Culture: Greatest of Bugbears
The last lecture is on culture, greatest of all bugbears. Starting from the very different definitions of culture framed by Matthew Arnold and Henry Christy, the one prescriptive and high-handedly asserting its own pedigree of all that is best in human history and thought; the other descriptive, wry and (mostly) un-judgemental, he explores ideas of ‘Western culture,’ and indeed ‘the West.’ He sees both as being defined in all their different incarnations by the dynamic of conflict which gives rise to binary understandings of the world – Europe, Christendom, the West. These binary understandings are self-focussed distortions of history, ignoring the extraordinary and omnivorous cross-fertilisation of cultural and intellectual traditions that have shaped our world. He dismisses the idea of strong cultural continuity through time, stressing how in effect each generation re-invents itself and its culture: culture is all-embracing and hungry, a personal library that contains many items that each of us hasn’t borrowed as well as many that we have. He ends by addressing the need for constant curation of culture and values; “Values aren’t birthright: you need to keep caring about them.” In fact they only exist because we do – and on that fragile thread we all hang.
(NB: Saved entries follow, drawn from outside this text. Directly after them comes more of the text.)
Relaxed structures from a DFT study of Cl at the coincidence interface of Cu(111) with Al-terminated α-Al2O3(0001)

They can include metastable forms and reference structures, such as a clean host or a free molecule. Learned potentials proposed many of the starting structures, and made any amorphous part.

A periodic cell (Al32ClCu94O48), relaxed in r2SCAN with the first 29 atoms held:
175
Lattice="8.8491 2.1896 0 -6.3208 6.5688 0 0 0 25.072" pbc="T T T"
O 0.329 1.472 20.946
O -5.209 5.547 20.946
O 1.09 8.306 20.946
O -2.054 2.278 20.986
O 4.766 2.576 20.965
O 2.378 3.343 20.965
O -0.176 3.919 20.971
O -2.837 4.761 20.971
O 4.236 5.027 20.965
O 1.584 5.838 20.986
O -0.777 6.645 20.971
O -3.319 7.209 20.986
Al 1.89 1.812 21.514
Al 6.335 2.918 21.514
Al -1.263 5.108 21.515
Al 3.155 6.215 21.514
Cu -2.489 2.88 23.58
Cu 0.013 2.957 23.582
Cu -3.765 5.079 23.582
Cu 1.279 5.161 23.58
Cu -2.58 7.284 23.58
Cu -0.038 7.289 23.582
Cu 2.517 2.939 23.73
Cu 5.046 2.898 23.73
Cu 3.817 5.109 23.73
Cu 1.235 0.764 23.788
Cu 7.571 2.875 23.788
Cu 2.574 7.307 23.788
Cu -1.263 5.108 23.91
Cu -1.218 2.227 0.631
Cu 5.103 4.38 0.644
Cu -3.744 6.556 0.633
Cu 1.266 6.578 0.639
Cu 0.03 0.009 0.717
Cu 1.279 2.217 0.676
Cu 3.804 2.196 0.65
Cu 6.343 2.175 0.676
Cu -2.531 4.352 0.679
Cu 0.08 4.383 0.665
Cu 2.563 4.405 0.651
Cu -1.249 6.624 0.669
Cu 3.848 6.586 0.672
Cu 0.057 1.484 2.717
Cu 2.578 1.471 2.695
Cu 5.103 1.486 2.717
Cu -1.204 3.673 2.694
Cu 1.333 3.669 2.717
Cu 3.851 3.669 2.699
Cu 6.386 3.663 2.689
Cu 5.105 5.844 2.723
Cu -4.994 5.855 2.715
Cu -2.47 5.85 2.7
Cu 0.048 5.856 2.697
Cu 2.581 5.865 2.695
Cu 1.315 8.041 2.721
Cu -2.443 2.939 4.746
Cu 1.346 0.76 4.764
Cu 0.074 2.951 4.753
Cu 2.611 2.951 4.757
Cu 5.136 2.95 4.755
Cu 7.671 2.953 4.763
Cu -3.712 5.138 4.758
Cu -1.185 5.138 4.758
Cu 1.344 5.143 4.754
Cu 3.868 5.136 4.765
Cu -2.455 7.327 4.755
Cu 0.08 7.325 4.751
Cu 2.611 7.328 4.766
Cu 0.113 0.042 6.817
Cu -1.161 2.226 6.839
Cu 1.36 2.233 6.793
Cu 3.88 2.23 6.809
Cu 6.436 2.228 6.784
Cu -2.427 4.405 6.783
Cu 0.099 4.41 6.803
Cu 2.63 4.431 6.818
Cu 5.167 4.4 6.805
Cu -3.688 6.606 6.821
Cu -1.155 6.609 6.791
Cu 1.374 6.607 6.818
Cu 3.894 6.607 6.819
Cu 5.174 1.525 8.796
Cu 1.394 3.712 8.834
Cu 5.194 5.838 8.811
Cu -2.372 5.883 8.813
Cu 0.131 5.86 8.842
Cu 1.425 8.102 8.842
Cu 0.142 1.506 8.88
Cu 2.637 1.504 8.883
Cu -1.166 3.699 8.876
Cu 3.916 3.697 8.857
Cu 6.469 3.668 8.911
Cu -4.93 5.89 8.882
Cu 2.66 5.912 8.922
Cu -3.62 5.055 10.728
Cu 0.198 7.406 10.724
Cu 0.202 3.003 10.837
Cu 5.196 3.039 10.918
Cu 2.624 3.057 10.87
Cu -1.068 5.099 10.94
Cu 1.371 0.77 10.976
Cu -2.378 2.965 11.047
Cu 1.426 5.177 11.044
Cu 3.968 5.193 10.953
Cu 7.75 2.982 11.052
Cu 2.698 7.398 11.142
Cl -2.048 7.375 11.733
Cu -0.791 2.48 12.848
Cu 3.79 3.752 12.836
Cu -4.226 5.782 12.794
Cu 0.919 6.77 12.82
Al 1.241 4.349 13.647
Al 5.669 5.468 13.648
Al 8.792 2.192 13.664
Al -1.908 7.624 13.934
O 3.318 2.293 14.34
O 0.735 2.843 14.314
O -4.255 4.439 14.343
O 0.181 5.545 14.337
O -0.309 7.992 14.35
O -1.094 1.174 14.379
O -1.638 3.598 14.368
O 5.174 3.958 14.351
O 2.776 4.702 14.374
O -2.434 6.087 14.39
O -4.809 6.891 14.362
O 2.035 7.257 14.411
Al 1.859 1.824 15.296
Al 6.297 2.916 15.315
Al -1.278 5.086 15.311
Al 3.147 6.188 15.322
Al -0.655 2.547 15.639
Al 3.764 3.649 15.637
Al -3.805 5.818 15.636
Al 0.626 6.928 15.642
O 2.869 0.8 16.538
O 0.504 1.48 16.549
O 4.919 2.566 16.541
O -0.884 6.465 16.547
O 7.286 1.894 16.567
O 2.265 3.179 16.551
O -0.292 4.079 16.551
O 6.694 4.272 16.56
O -2.652 4.754 16.57
O 4.129 5.171 16.56
O 1.77 5.856 16.565
O 3.547 7.553 16.562
Al 1.251 4.374 17.473
Al 5.676 5.465 17.477
Al -1.91 7.655 17.475
Al 2.519 8.751 17.464
Al 1.888 1.823 17.908
Al 6.316 2.913 17.918
Al -1.277 5.1 17.916
Al 3.153 6.198 17.921
O -0.98 1.036 18.764
O 3.442 2.126 18.768
O 0.846 3.014 18.764
O -1.782 3.604 18.775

Each generation inherits the label from an earlier one; and in each generation the label comes with a legacy. But as the legacies are lost or exchanged for other treasures, the labels keep moving on.
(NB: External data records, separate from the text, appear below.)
Mo -3.182 -7.853 3.188
Mo 2.274 -7.851 3.19
Mo 5 -7.852 3.187
Mo 7.728 -7.856 3.186
Mo -0.454 -7.847 3.184
Mo -1.368 -5.276 3.185
Mo 1.365 -5.276 3.193
Mo 4.094 -5.274 3.191
Mo 6.82 -5.283 3.183
Mo 9.551 -5.281 3.187
Mo 0.456 -2.702 3.192
Mo 3.184 -2.7 3.189
Mo 5.91 -2.705 3.189
Mo 8.64 -2.711 3.189
Mo 11.369 -2.712 3.183
Mo 6.803 -9.152 5.42
Mo 1.349 -9.147 5.416
Mo 4.081 -9.147 5.417
Mo -2.292 -6.581 5.403
Mo 0.432 -6.573 5.414
Mo 3.17 -6.569 5.426
Mo 5.89 -6.578 5.419
Mo 8.626 -6.581 5.414
Mo -0.467 -3.998 5.422
Mo 2.263 -3.992 5.424
Mo 4.989 -3.998 5.416
Mo 7.715 -4.005 5.417
Mo 10.451 -4.009 5.422
Mo 1.35 -1.428 5.417
Mo 4.082 -1.429 5.426
Mo -3.209 -7.876 7.634
Mo -0.475 -7.853 7.631
Mo 4.972 -7.876 7.64
Mo 7.702 -7.884 7.631
Mo 1.374 -5.312 7.599
Mo 6.771 -5.301 7.64
Mo 9.476 -5.282 7.607
Mo 8.607 -2.715 7.639
Mo 2.259 -7.873 7.651
Mo -1.383 -5.281 7.676
Mo 4.079 -5.291 7.666
Mo 0.404 -2.752 7.707
Mo 3.16 -2.718 7.661
Mo 5.887 -2.72 7.654
Mo 11.337 -2.748 7.653
S -0.405 -4.146 9.635
Mo 8.62 -6.573 9.821
Mo 0.386 -6.545 9.847
Mo 10.334 -4.101 9.838
Mo 1.369 -9.211 9.871
Mo 6.772 -9.21 9.863
Mo 4.09 -9.145 9.882
Mo 5.903 -6.695 9.868
Mo -2.417 -6.635 9.893
Mo 3.119 -6.516 9.88
Mo 2.166 -4.034 9.89
Mo 4.948 -3.999 9.902
Mo 7.687 -4.037 9.851
Mo 1.397 -1.428 9.909
Mo 4.15 -1.35 9.851
Ru -1.131 -4.022 11.926
Ru 8.101 -7.757 12.039
Ru 0.843 -8.278 12.137
Ru -3.856 -7.836 12.14
Ru -1.291 -6.832 12.134
Ru 1.213 -5.647 12.119
Ru 8.422 -4.999 12.142
Ru 3.638 -4.583 12.121
Ru 6.192 -3.368 12.114
Ru 1.322 -2.875 12.141
Ru 8.62 -2.347 12.061
Ru 5.68 -8.845 12.173
Ru 3.438 -7.335 12.166
Ru 5.891 -5.981 12.185
Ru 3.802 -1.893 12.183
Ru -0.779 -1.249 12.172
Ru -0.71 -8.252 14.23
Ru 6.587 -7.531 14.246
Ru 1.831 -7.071 14.236
Ru -2.917 -6.572 14.245
Ru -0.447 -5.443 14.187
Ru -2.718 -3.904 14.224
Ru 9.359 -3.714 14.244
Ru -0.266 -2.764 14.21
Ru 6.393 -10.248 14.264
Ru 4.083 -8.737 14.294
Ru 4.318 -5.987 14.258
Ru 6.863 -4.791 14.254
Ru 2.056 -4.321 14.275
Ru 4.566 -3.273 14.257
Ru 7.055 -2.06 14.252
Ru 2.235 -1.623 14.259
Ru 5.662 -8.833 16.344
Ru 0.881 -8.356 16.331
Ru -3.818 -7.874 16.301
Ru 8.162 -7.736 16.311
Ru -1.341 -6.77 16.32
Ru 5.927 -6.083 16.339
Ru 1.142 -5.61 16.285
Ru 8.442 -5.023 16.326
Ru 3.632 -4.556 16.337
Ru -1.162 -4.066 16.337
Ru 6.129 -3.339 16.304
Ru 1.307 -2.914 16.332
Ru 8.624 -2.302 16.326
Ru 3.821 -1.839 16.312
Ru -0.884 -1.273 16.333
Ru 3.381 -7.282 16.352

A periodic cell (Mo89Ru64S), relaxed in r2SCAN with the first 31 atoms held:
154
Lattice="-5.4571 -7.7175 0 11.8238 -2.5725 0 -0.0549 -0.0776 21.9907" pbc="T T T"
Ru -0.762 -8.306 18.39
Ru -5.352 -7.652 18.4
Ru 6.519 -7.525 18.443
Ru 1.784 -7.045 18.424
Ru 4.373 -6.079 18.427
Ru -0.421 -5.485 18.424
Ru 6.842 -4.699 18.4
Ru 9.372 -3.754 18.443
Ru 4.514 -3.25 18.439
Ru -0.374 -2.723 18.427
Ru 2.247 -1.646 18.439
Ru 4.053 -8.742 18.524
Ru -2.884 -6.584 18.488
Ru 9.046 -6.485 18.524
Ru 7.026 -2.016 18.488
Ru 2.083 -4.283 18.559
Mo -3.232 -7.916 20.695
Mo 2.267 -7.928 20.73
Mo 4.991 -7.882 20.741
Mo 7.729 -7.918 20.704
Mo -0.415 -7.815 20.73
Mo 1.317 -5.367 20.724
Mo 6.768 -5.431 20.709
Mo -1.415 -5.324 20.73
Mo 4.039 -5.251 20.724
Mo 9.545 -5.314 20.741
Mo 0.518 -2.761 20.724
Mo 5.887 -2.788 20.695
Mo 11.262 -2.821 20.709
Mo 3.181 -2.73 20.727
Mo 8.598 -2.744 20.704
Mo 1.412 -9.114 0.951
Mo 4.135 -9.119 0.961
Mo 6.863 -9.12 0.955
Mo -2.232 -6.536 0.952
Mo 0.508 -6.533 0.981
Mo 3.226 -6.532 0.968
Mo 5.957 -6.546 0.967
Mo 8.68 -6.543 0.961
Mo -0.401 -3.965 0.968
Mo 2.324 -3.959 0.972
Mo 5.053 -3.964 0.954
Mo 7.768 -3.974 0.954
Mo 10.5 -3.969 0.967
Mo 1.412 -1.387 0.956
Mo 4.146 -1.384 0.954
Mo -3.121 -7.822 3.189
Mo -0.392 -7.817 3.183
Mo 2.334 -7.819 3.191
Mo 5.063 -7.822 3.191
Mo 7.791 -7.825 3.186
Mo 6.88 -5.252 3.184
Mo 9.612 -5.251 3.188
Mo -1.304 -5.247 3.186
Mo 1.426 -5.244 3.194
Mo 4.157 -5.245 3.186
Mo 0.517 -2.672 3.188
Mo 3.245 -2.67 3.189
Mo 5.97 -2.674 3.191
Mo 8.699 -2.678 3.185
Mo 11.43 -2.682 3.183
Mo 1.44 -9.1 5.414
Mo 4.17 -9.106 5.411
Mo 6.898 -9.11 5.415
Mo -2.193 -6.532 5.415
Mo 0.528 -6.52 5.417
Mo 3.266 -6.524 5.425
Mo 5.987 -6.534 5.423
Mo 8.727 -6.531 5.411
Mo 2.356 -3.954 5.428
Mo 5.078 -3.959 5.422
Mo 7.805 -3.959 5.413
Mo 10.532 -3.955 5.422
Mo -0.374 -3.948 5.414
Mo 1.439 -1.385 5.418
Mo 4.163 -1.38 5.423
Mo -0.318 -7.834 7.595
Mo 2.386 -7.811 7.638
Mo 5.085 -7.815 7.648
Mo 7.802 -7.792 7.59
Mo 1.455 -5.224 7.64
Mo 6.906 -5.244 7.647
Mo 9.635 -5.247 7.64
Mo 0.541 -2.659 7.635
Mo 6.005 -2.68 7.647
Mo 8.72 -2.665 7.638
Mo -3.075 -7.796 7.69
Mo -1.289 -5.252 7.696
Mo 4.186 -5.236 7.662
Mo 11.459 -2.665 7.651
Mo 3.271 -2.649 7.659
S -2.218 -6.471 9.643
Mo 7.038 -9.115 9.849
Mo 0.532 -6.557 9.791
Mo 7.806 -3.965 9.846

These four incisive takes on identity, try with success to detach us from the platitudes of difference, playing down the inevitability of inheritance, and stressing the active role each person plays in defining and sustaining collective identities. As such they, offer both hope and food for thought for anyone concerned with the relationship between peoples of different countries, cultures, colours, and creeds.
“As time rolls on, each generation inherits the label from an earlier one; and in each generation the label comes with a legacy. But as the legacies are lost or exchanged for other treasures, the labels keep moving on.”